PURCHASER agrees to pay SELLER as follows:
4.a At Closing, PURCHASER shall issue Twenty Thousand (20,000) shares
(collectively, the "Shares") of its Common Stock, $0.01 par value per
share (the "Common Stock"), to SELLER, representing approximately
0.28% of the issued and outstanding capital stock of PURCHASER as
consideration hereunder. Subject to the rights of first refusal
granted to signatories of the Series B Preferred Stock Purchase
Agreement dated March 29, 1996, as amended, among PURCHASER and such
signatories, SELLER shall have preemptive rights (as governed by the
principles set forth in Section 607.0630(2). Florida Statutes) prior
to an initial public offering.
In connection with the issuance of the Shares of Common Stock, SELLER
represents, and warrants that (i) it is an "accredited investor"

Work instruction:
According to the share purchase terms, how many shares of its Common Stock must PURCHASER issue to SELLER at Closing?

Data to examine:
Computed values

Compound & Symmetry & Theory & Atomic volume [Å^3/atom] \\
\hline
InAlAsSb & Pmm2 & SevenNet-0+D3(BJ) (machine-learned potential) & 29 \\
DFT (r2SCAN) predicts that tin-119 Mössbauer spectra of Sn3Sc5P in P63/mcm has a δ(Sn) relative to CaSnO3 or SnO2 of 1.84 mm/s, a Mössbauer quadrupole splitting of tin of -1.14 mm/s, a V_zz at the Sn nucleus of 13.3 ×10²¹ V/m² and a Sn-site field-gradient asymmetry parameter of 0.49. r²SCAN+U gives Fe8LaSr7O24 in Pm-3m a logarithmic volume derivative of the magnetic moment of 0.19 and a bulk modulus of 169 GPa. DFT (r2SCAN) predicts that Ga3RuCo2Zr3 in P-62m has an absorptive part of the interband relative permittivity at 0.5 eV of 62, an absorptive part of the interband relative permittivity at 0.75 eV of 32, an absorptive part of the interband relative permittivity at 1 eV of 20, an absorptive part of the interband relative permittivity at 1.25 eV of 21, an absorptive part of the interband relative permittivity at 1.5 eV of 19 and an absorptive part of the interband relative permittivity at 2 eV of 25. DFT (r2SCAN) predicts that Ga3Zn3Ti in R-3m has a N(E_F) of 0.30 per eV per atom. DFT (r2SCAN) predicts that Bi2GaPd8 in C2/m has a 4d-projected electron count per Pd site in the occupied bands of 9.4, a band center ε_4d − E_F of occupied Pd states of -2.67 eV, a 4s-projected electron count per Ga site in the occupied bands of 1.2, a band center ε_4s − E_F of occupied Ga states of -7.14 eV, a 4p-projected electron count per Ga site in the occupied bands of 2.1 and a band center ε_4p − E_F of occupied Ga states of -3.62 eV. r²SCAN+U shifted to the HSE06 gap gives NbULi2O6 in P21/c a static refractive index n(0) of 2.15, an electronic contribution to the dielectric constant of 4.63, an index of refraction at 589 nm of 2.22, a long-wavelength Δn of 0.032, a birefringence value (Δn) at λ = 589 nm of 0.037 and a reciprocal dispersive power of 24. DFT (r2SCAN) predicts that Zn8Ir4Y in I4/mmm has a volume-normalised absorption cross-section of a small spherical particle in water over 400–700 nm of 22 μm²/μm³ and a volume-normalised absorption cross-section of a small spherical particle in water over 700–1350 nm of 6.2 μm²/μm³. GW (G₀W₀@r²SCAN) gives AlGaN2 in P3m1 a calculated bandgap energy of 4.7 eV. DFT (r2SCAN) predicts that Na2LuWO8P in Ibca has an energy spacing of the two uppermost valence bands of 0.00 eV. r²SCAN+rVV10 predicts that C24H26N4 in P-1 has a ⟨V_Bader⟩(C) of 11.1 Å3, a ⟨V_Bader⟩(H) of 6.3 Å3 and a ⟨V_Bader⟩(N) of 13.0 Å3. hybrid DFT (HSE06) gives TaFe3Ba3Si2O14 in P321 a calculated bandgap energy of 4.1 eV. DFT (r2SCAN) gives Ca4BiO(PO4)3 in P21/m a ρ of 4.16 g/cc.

Exercise response:
Twenty Thousand (20,000) shares